What seems like a long, long time ago Halloween was a very different affair, in South Yorkshire – where I was raised – it largely consisted of a turnip lantern in the window sill and a VERY occasional fancy dress party. Trick or treaters not reaching South Yorkshire for another good 5 years or so!
Aged 16 I was just beginning to explore Wicca (the modern name for the religion of witchcraft) which was at the time still a largely underground practice. I delighted in being part of something only occasionally heard of in obscure radio programmes or the rare novel News At Ten item, feeling that the day was in a way all my own. Later when I met another witch – the wonderful Bev Harden now long passed to the Summer lands – I would attend her old Coven as a visitor on high days and holidays, a secret Coven that met in the bowls of a Yoga School in Manchester – delighting even more in being part of this underground mystery.

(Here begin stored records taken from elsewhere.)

Formula & Symmetry & Case & Theory & Result \\
\hline
cubic scandium sesquioxide & - & complex of a H interstitial and Zr replacing Sc & r²SCAN & E$_{bind}$ (isolated defects minus complex) for Zr$_{Sc}^{•}$ + H$_{i}^{•}$ → (Zr$_{Sc}$–H$_{i}$)$^{••}$ -0.21 eV; E$_{bind}$ (isolated defects minus complex) for Zr$_{Sc}^{•}$ + H$_{i}$′ → (Zr$_{Sc}$–H$_{i}$)$^{×}$ 0.45 eV; E$_{bind}$ (isolated defects minus complex) for Zr$_{Sc}$′ + H$_{i}$′ → (Zr$_{Sc}$–H$_{i}$)′′ -0.06 eV \\
monoclinic gallium sesquioxide & - & complex of In replacing Ga and Al replacing Ga & r²SCAN & E$_{bind}$ (isolated defects minus complex) for Al$_{Ga}^{×}$ + In$_{Ga}^{×}$ → (Al$_{Ga}$–In$_{Ga}$)$^{×}$ 0.03 eV \\
alpha-quartz SiO2 & P3221 & Ge on Si's site next to Sn on Si's site & r²SCAN & E$_{bind}$ (isolated defects minus complex) for Ge$_{Si}^{×}$ + Sn$_{Si}^{×}$ → (Ge$_{Si}$–Sn$_{Si}$)$^{×}$ -0.01 eV; E$_{bind}$ (isolated defects minus complex) for Ge$_{Si}^{×}$ + Sn$_{Si}$′ → (Ge$_{Si}$–Sn$_{Si}$)′ 0.14 eV \\
wurtzite gallium mononitride & P6$_3$mc & complex of a H interstitial and Fe replacing Ga & HSE & E$_{bind}$ (isolated defects minus complex) for Fe$_{Ga}^{×}$ + H$_{i}^{•}$ → (Fe$_{Ga}$–H$_{i}$)$^{•}$ 0.22 eV; E$_{bind}$ (isolated defects minus complex) for Fe$_{Ga}$′ + H$_{i}^{•}$ → (Fe$_{Ga}$–H$_{i}$)$^{×}$ 1.58 eV \\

Simulation summary

## monoclinic LaIrC₂ (Cc)
r2SCAN results
theoretical E_g: 0.00 eV

## orthorhombic C₂H₆Cd₃I₆N₂O₂ (Pnnm)
HSE06 results
theoretical E_g: 3.35 eV

## triclinic C₅H₆N₂O₅ (P-1)
r²SCAN with spin–orbit coupling results
valence-band spin splitting: 0.00 meV
spin-splitting coefficient α_VB: 0.00 eV Å
conduction-band spin splitting: 0.00 meV
linear spin-splitting coefficient of the conduction band: 0.00 eV Å

## trigonal TaW₂ (P-3m1)
r2SCAN results
bare conduction-electron plasma energy E_p: 7.12 eV
plasmonic FOM (−Re ε/Im ε) at 633 nm: 0.11
opaque-surface solar absorptance α_sol: 36 %
visible light transmission (VLT) through a 10 nm film: 21 %
hyperbolic spectral bandwidth Δ(ħω): 0.00 eV
average imaginary part of the interband relative permittivity (800–2500 nm): 31

## tetragonal Ag₉Zn₂Sn (P4/mmm)
r2SCAN results
imaginary dielectric function ε_2 (interband only) at 0.5 eV: 105
imaginary dielectric function ε_2 (interband only) at 0.75 eV: 46
imaginary dielectric function ε_2 (interband only) at 1 eV: 33
imaginary dielectric function ε_2 (interband only) at 1.25 eV: 21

In time of course the practice of Wicca became more popular and the practices and tenants of Halloween became adopted by other pagans and new agers. Trick or treating adopted from America became a bigger and bigger deal and Halloween exploded into the world of commercialism. For me the wonder of this special day – which once seemed all my own – faded and although I tried parties and leading workshops, hosting select dinners and spending the day meditating and visiting ancient stone circles I never quite recaptured the wonder of it all and my efforts began to feel a lot more like work and a lot less like a sacred day of power.
On Halloween this year I received an invitation to attend a live viewing of Dracula the ballet – loving vampires in all shapes and forms I accepted – feeling like a break from other more conventional practices – now changed for me as Wicca is no longer a religion that I follow in the traditional sense and I must say my gamble was well rewarded.
Dracula the ballet was ASTOUNDING! Sensual, sexual, beautiful and graceful from the vampiric brides oozing menace to the tortured Renwick caged in the asylum to the incredible Dracula – played by the incredibly talented Javier Torres. I was transported to a gothic world of longing, love, blood, horror and sadness. Pulled into an intimate moment where the camera swept the viewer deep into the mists swirling in the graveyard, high into the Carpathian Mountains and deep into the dank cellar of Castle Dracula.
For a moment it was just me – sharing another secret, held in the darkness of the cinema, alone and in on the magic and for a moment I felt the thrill again of being that young witch initiated into an ancient power, misunderstood and delicious which made me feel alive!
If you should get a chance to view it – I would heartily recommend and huge thanks to little Miss Little for extending the opportunity to me. As for you Halloweeners who enjoyed your parties and your dressing up, all power to your elbow – I’m glad you had a hoot but me … give me a dark and brooding secret anytime – fingers crossed for next Halloween!